Background
This two-volume compendium of surimono in the Chester Beatty Library, Dublin, is arguably the most important study of the print genre published in English.
As the book jacket states, "There is no more comprehensive collection of surimono in Europe than the one which the English scholar Jack Hillier began to assemble in the 1950s for the Chester Beatty Library, Dublin: this book provides an illustrated catalogue of the collection. The first and largest of its three sections includes surimono in the Ukiyo-e style produced in Edo between the 1760s and 1840s. The second includes the privately printed illustrated books and albums which are also in the library.
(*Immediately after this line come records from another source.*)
Compound, Symmetry, System, Functional, Remark, Result
a-SiO2 covered by MgPd, -, -, ML-r2SCAN, a learned potential made the glass; this method failed a lab check, effective work function 3.50 eV
IrPtBaO6, P312, (11-20) surface, an ML model of the study of adsorption in HSE06+D4 (starting from r²SCAN's structures), -, adsorption energy ΔE_F calculated with HSE06+D4 0.06 eV
Au alloyed with H (T = 450 K), -, -, ML-r2SCAN, -, Gibbs free energy of grain boundary segregation -0.15 eV
InGaP2(001)/OsO2 interface, -, -, ML-r2SCAN, -, areal energy density of the interface -1.59 J/m2
Ir3Sn2InTi2Mg2, P-4m2, -, ML-r2SCAN, -, heat of formation -0.56 eV/atom
Sn2Mg6Si, Immm, for T = 300 K, ML-r2SCAN, -, κ_lat without phonon-isotope scattering 5.4 W/(m·K)
AlNi2BiO6, C2221, -, ML-r²SCAN+U, -, average electron effective mass 0.44 m_e
cubic Rb2PbCl6(110)/cubic BaSnO3(100) heterointerface, -, -, ML-r²SCAN+rVV10 with HSE06 band edges, -, valence band offset of Rb2PbCl6 with respect to BaSnO3 -1.08 eV
a-S71Ge21Si8, -, -, ML-r²SCAN+D3, a learned potential made the glass, formation energy -0.32 eV/atom
ZnMgTe2, R3m, -, ML-TASK, -, predicted band gap 2.97 eV
In3GaP4, I-42m, (102) surface, ML-r²SCAN+rVV10, -, surface energy σ 0.86 J/m2
NbRh, P4/mmm, (112) surface, ML-r2SCAN, -, workfunction 3.90 eV
a-Al0.6B0.4O0.91N0.39/4H-SiC, -, -, ML-r²SCAN with hybrid band edges, a learned potential made the glass; this method failed a lab check, conduction band offset of Al0.6B0.4O0.91N0.39 with respect to 4H-SiC 1.52 eV
IrCe5S4, P21/m, (1 0 0) surface, ML-r2SCAN, -, workfunction 2.71 eV
amorphous In32Sn28W26Zn14 oxide, -, -, ML-r²SCAN with HSE06's shift, a learned potential made the glass; this method failed a lab check, predicted optical band gap (Tauc) 3.51 eV
a-Y0.52Si0.48O1.08N0.44, -, -, an ML model of a learned potential, -, ρ 4.16 g/cm³
single-layer SnS supported on AuIn2(111), -, -, ML-r²SCAN+rVV10 with HSE06 band edges, this method failed a lab check, Schottky barrier Φn 0.83 eV
monolayer ZrSe2 on HfTe2, -, -, ML-r²SCAN+rVV10, -, unrelaxed work of adhesion 0.24 J/m2
bcc Cs(100) on cubic RhSi(100), -, -, ML-r²SCAN+rVV10, this method failed a lab check, ideal work of separation (W_sep) 1.02 J/m2
Pr2TeS, Fm-3m, -, ML-r2SCAN, -, intrinsic resistivity at 300 K 36.7 uOhm cm
Y16Ge4Sb7Te4As, I-42m, -, ML-r²SCAN+rVV10, without LO-TO splitting, top zone-centre optical mode 218 cm-1
a-Sc0.7In0.3S1.5/GaN, -, -, ML-r²SCAN with hybrid band edges, a learned potential made the glass; this method failed a lab check, conduction band offset of Sc0.7In0.3S1.5 with respect to GaN 0.96 eV
Sb7As2Rh, Amm2, (0 1 1) surface, ML-r²SCAN+rVV10, -, workfunction 4.55 eV
cubic NbO(110) on α-CdP2(100), -, -, ML-r²SCAN+rVV10, this method failed a lab check, ideal work of separation (W_sep) 1.46 J/m2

The third consists of prints by artists of the Shijô school, mostly created in Osaka 1850-70. The catalogue is preceded by a historical introduction: biographies of the artists are given before the relevant entries and two final sections are devoted respectively to an index of the kyoka poets whose verses appear on the surimono in the first section and to later copies of the prints."
Description
London (1985), 2 vols., hardcover (red cloth); Fine condition with fine dust jackets, like new (lacks the plain blue slip case); Illustrated throughout in black-and-white and color, with 516 plates and 16 figures; vol. I, 288pp; vol. II, 281pp. (569 total pp.); ISBN 0-85667-176-2; Fully indexed, bibliography, out of print.